Willie Walker wrote:
> Sorry if I muddy these waters a little bit...
>
> There's some work that was done in the early 1990's for Motif that was
> published informally as a v0.2 spec in 1993 and was more officially
> published in 1995:
>
> http://www-static.cc.gatech.edu/~keith/pubs/xresource-95.pdf
>
> Phew.  It's been a while and RAP is old and outdated.  One of the core
> components of RAP, however, has always been kind of a pet of mine: a
> programming-language-independent *protocol* versus a
> programming-language-dependent API.
>   
I suppose we have this now, in AT-SPI's existing CORBA ABI; the CORBA 
interfaces primarily define a protocol.  The APIs on a per-language 
basis are defined secondarily, by the OMG CORBA binding spec for each 
language, wrapping a standard, language-independent protocol.

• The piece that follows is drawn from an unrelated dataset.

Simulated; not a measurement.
{"formula": "BaMgCr2O8", "space_group": "P-3m1", "property": "relaxed structure and formation energy", "method": {"name": "r²SCAN", "program": "dft", "known_error": "On oxides and halides in our tests, it missed measured formation enthalpies by 0.07 eV per atom and volumes by 1% on average. Its competing phases and elements may have used one too. Put on one zero, their energies agreed within 0.13 meV per atom in nine of ten, but about one magnetic run in fifty ended in another state."}, "notes": ["A learned potential took the relaxation's first steps, and DFT finished it. No distortion of lower symmetry was looked for, except any that an order of spins or orbitals brings, so the crystal may be unstable against one.", "The hull is built from a list of measured and predicted phases of these elements, in the same method. Most of those were relaxed by a learned potential and then loosely by DFT, which in a few left the potential's cell as it was.", "In our tests the cohesive energies of 22 transition metals missed by 0.4 eV per atom on average, and a compound carries its elements' errors in proportion.", "A label such as O1 counts that element's sites, in the structure's order.", "Our list of phases has no other structure of this formula, so none was compared.", "In a chromate or an alkali metal's vanadate, the gap in r²SCAN can be too wide, as four were by 15 to 23% in our tests."], "structure": {"cell": {"a": 5.441, "c": 7.231}, "sites": [["Ba", "1a", 0, 0, 0], ["Mg", "1b", 0, 0, 0.5], ["Cr", "2d", "1/3", "2/3", 0.2488], ["O", "2d", "1/3", "2/3", 0.0237], ["O", "6i", 0.1681, 0.8319, 0.3195]], "relaxed_in": "r²SCAN", "before_relaxation": {"source": "a calculated one from the Alexandria database", "space_group": "P-3m1", "cell": {"a": 5.516, "c": 7.369}, "sites": [["Ba", "1a", 0, 0, 0], ["Mg", "1b", 0, 0, 0.5], ["Cr", "2d", "1/3", "2/3", 0.2501], ["O", "2d", "1/3", "2/3", 0.0257], ["O", "6i", 0.1675, 0.8325, 0.3199]]}}, "values": {"formation_energy_eV_per_atom": -2.425, "energy_above_hull_meV_per_atom": 5, "cohesive_energy_eV_per_atom": 5.21, "band_gap_eV": 2.87, "gap_is_direct": true, "least_direct_gap_eV": 2.87, "density_g_per_cm3": 3.52, "volume_Å3_per_atom": 15.45, "magnetic_order": "none", "dimensions_of_bonding": 3, "is_polar": false, "nearest_neighbours_Å": {"Cr–O": 1.63, "Mg–O": 2.05, "Ba–O": 2.8}, "neighbours": {"Ba": "12 O (6 at 2.80 and 6 at 3.15 Å)", "Mg": "6 O at 2.05 Å [MgO₆ octahedron, angles 84 to 96°]", "Cr": "4 O (1 at 1.63 and 3 at 1.64 Å) [CrO₄ tetrahedron]", "O1": "1 Cr at 1.63 Å and 3 Ba at 3.15 Å", "O2": "1 Cr at 1.64 Å, 1 Mg at 2.05 Å and 1 Ba at 2.80 Å"}, "shortest_distances_of_other_pairs_Å": {"Ba–Mg": 3.62, "Ba–Cr": 3.62, "Mg–Cr": 3.63}, "lowest_mixture_of_other_formulas": [{"formula": "BaCrO4", "space_group": "Pnma", "share_of_atoms": 0.5, "formation_energy_eV_per_atom": -2.583, "structure_is_from": "the Materials Project"}, {"formula": "MgCrO4", "space_group": "Cmcm", "share_of_atoms": 0.5, "formation_energy_eV_per_atom": -2.278, "structure_is_from": "the Materials Project"}], "energy_above_that_mixture_meV_per_atom": 5}, "notes_on_the_results": {"notes": ["Through its 12 O, Ba shares faces with 2 Mg, and edges with 6 Ba and 6 Cr. Through its 6 O, Mg shares faces with 2 Ba, and corners with 6 Cr. Through its 4 O, Cr shares edges with 3 Ba, and corners with 3 Mg.", "The formation energy is relative to bcc Ba, hcp Mg, antiferromagnetic bcc Cr and O₂ molecules.", "The relaxed crystal is itself among the listed phases, one from Alexandria.", "No moments survive from a start with parallel spins.", "The band gap is direct, at Γ."]}, "run_times": {"relaxation_and_ground_state": ["The learned potential PET-OMat, first guess at the structure, which DFT may not use (12 atoms): 12 s on 4 vCPUs (AMD EPYC).", "r²SCAN single point, 2 runs (12 atoms): 8 s (240 k-points) and 14 s (72 k-points, spin-polarised) on 4 vCPUs (AMD EPYC).", "r²SCAN relaxation (12 atoms, 72 k-points, 5 steps): 11 s on 4 vCPUs (AMD EPYC).", "r²SCAN single point with band energies, 2 runs (12 atoms, 72 k-points): 10 s (bands at 38 k-points) and 14 s (bands at 7 k-points) on 4 vCPUs (AMD EPYC).", "Together these used 4.6 vCPU-minutes."]}}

This is indeed an attractive idea, and one of the reasons we went with 
CORBA in the beginning of AT-SPI.
> I often wonder if it will ever be possible (or desirable) for graphical
> platforms such as GNOME, KDE, Windows, and the Mac to agree to a common
> accessibility protocol.  While I think a common solution certainly could
> potentially make life easier for cross-platform application developers
> (think of Firefox and its need to support both MSAA and AT-SPI) and
> cross-platform assistive technology developers (do any exist?), I've
> sensed a bit of resistance from others when I've broached this subject
> with them.  In any case, it seems as though we may have a potentially
> viable and ubiquitous transport/communication mechanism for this
> protocol: web services.
>   
I differ strongly about the utility of web services for accessibility; 
the granularity of the web service model seems wrong to me, and the 
performance would IMO be inadequate for our needs.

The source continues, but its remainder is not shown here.